Some thoughts on Bendis from a self interview I did of myself on my blog (hey, I like THE COMMITMENTS, sue me):
MAOTE: Okay. Marvel comes to its senses, calls you up, and begs you to write any one title you want. What is it, why, and what are you going to do with it?
ME: AVENGERS. It badly needs me. And damage control.
MAOTE: Give us an example.
ME: Like this:
PAGE ONE
VISUAL: This is a splash page, with several Avengers – Hawkeye, the Scarlet Witch, the Vision, Captain America, Iron Man, Giant Man, the Wasp, all dressed more or less as if they’ve all just gotten up on Saturday morning, in the kitchen at Avengers Mansion. Hawkeye is at the table with a plate of food, a stack of comics on the table beside him. He’s reading a copy of AVENGERS; from the cover, we can see it’s the issue where he supposedly died. Everyone else is sitting or standing around, eating or getting themselves food or washing dishes or what have you.
HAWKEYE: Uh…
HAWKEYE: Say, guys. Did you know I was dead?
TITLE: Starting Over
PAGE TWO
PANEL ONE:
VISUAL: Iron Man, Scarlet Witch talk to Hawkeye.
IRON MAN: You just got to that issue? Oh, it gets better.
HAWKEYE: Better than me dead?
WITCH: Sure. Turns out I killed you. And eventually about a million mutants. Because I’m an unstable psychotic mass murderer.
PANEL TWO
VISUAL: Add in more Avengers, see word balloons.
VISION: But you’re a very beautiful unstable psychotic mass murderer, Wanda.
WANDA: Aw, Vision, that’s soooo sweet. Pass the jelly.
CAP: I don’t know. I like the part where Tony begs Wolverine to join the team.
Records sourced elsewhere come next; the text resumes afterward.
Computed values

Q: What does r²SCAN give for Pt2Zn in I4/mmm?
A: The electron-phonon resistivity at 300 K is 4.2 μΩ-cm.

Q: What does PBEsol give for YCu2Ge2 in I4/mmm?
A: The electron-phonon resistivity at 300 K is 12.6 μΩ-cm.

Q: What does r²SCAN give for intermetallic ThRhSn in P-62m, hexagonal?
A: The electron-phonon resistivity at 300 K is 45.8 μΩ-cm.

Q: What does r²SCAN give for YAl2Ge2 (yttrium aluminum germanide) in P-3m1, trigonal?
A: The electron-phonon resistivity at 300 K is 18.4 μΩ-cm.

HAWKEYE: Wolverine… joins the team…?
CAP: Yes. ::snicker:: But only after Tony begs him.
HAWKEYE: You never begged ME to join the team!
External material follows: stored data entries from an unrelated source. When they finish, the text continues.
DFT results

With r2SCAN+rVV10 and HSE06, we obtain for CrSBr (chromium thiobromide) (Pmmn) a static k value of 9.1.

Calculations on Na2CoGeO4 (Pc) with r2SCAN+U and HSE06 yield a static k value of 5.9.

With r²SCAN, we obtain for BaBiO2Cl (Cmcm) a static k value of 12.1.

Calculations on ordered CuAlTe0.5Se1.5 (C2) with r²SCAN yield a static k value of 9.3.

Calculations on Fe3F8·2H2O (P-1) with r2SCAN+U and HSE06 yield a static k value of 6.8.

Calculations on ordered Mg0.5Zn0.5O (Pmc21) with r²SCAN yield a static k value of 7.0.

Calculations on AuV3O9 (C2/c) with r²SCAN yield a static k value of 8.0.

Calculations on Sb2TeSe2 (R-3m) with r2SCAN and r2SCAN+rVV10 yield a static k value of 248.0.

IRON MAN: Well… be fair, Clint… we were enemies…
PANEL THREE:
VISUAL: More yammer.
GIANT MAN: I don’t know, Tony. Wolverine could be a valuable addition to the team. I could, like, throw him at… I don’t know… the Mandarin. Or giant robots.
WASP: Oh, ew. Those sideburns. And he never showers. I’d rather have D-Man. Honestly.
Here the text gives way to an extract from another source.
When YScIn2N4 (space group R-3m) ([0001] axis strained uniaxially by +0.8%) is calculated with HSE06, the calculated Eg^dir is 3.056 eV.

CAP: Maybe Tony can beg D-Man to join the team for you, Jan…
GIANT MAN: ::musing:: Yeah… I could throw D-Man, too…
And then, the mansion gets attacked by, like, super gorillas.
MAOTE: Super gorillas?
ME: The Marvel Universe has a criminal shortage of super-gorillas.
MAOTE: I suppose they could be being led by the Man Ape…
ME: Exactly.
MAOTE: So… essentially, you’re going to take everything Bendis did on AVENGERS and write it all off as having occurred in… what… the authorized AVENGERS comic book that exists in the Marvel Universe?
ME: Sure.
MAOTE: Well… it’s… hmmm. You realize that every Brian Michael Bendis fan in the known universe is going to declare jihad on your ass, right?
ME: Yeah, well, Marvel’s not going to hire me to write AVENGERS any time soon, and if they did, I doubt they’d let me do that on the book. But you asked me what I’d write if I could, and that’s it.
MAOTE: You don’t think there’s any way to work within what Bendis has established? To, you know, de-emphasize what you feel isn’t exactly AVENGER-ly about what Bendis has done, and get the book back on track, without simply eliminating… what… two years of continuity… wholesale?
ME: Dude. Wolverine is in the Avengers.
MAOTE: It’s… I… well, you could throw him out…
ME: But then he would always have been in the Avengers, and next time, like, Kurt Busiek or Mark Waid or someone does this story where he brings in every Avenger who has ever lived…
MAOTE: Yeah… okay…
ME: I mean, we have to put up with D-Man. For God’s sake. D-Man is always going to be an Avenger. And U.S. Agent. And Sersi. And Dr. Druid. And friggin’ She-Hulk. Now you want me to clutter up the roster forever with goddam WOLVERINE? Oh, please.
MAOTE: Well… fine, I see your point. Still, you would get a great many death threats.
ME: Yeah. I’d like to bring back the letters page just so I could print and respond to all of them, too.
MAOTE: What would you say?
ME: I don’t know. “Say, Bendis fan, why don’t you see how rich and creamy a lather you can work up on my ass with your lips?” Something like that.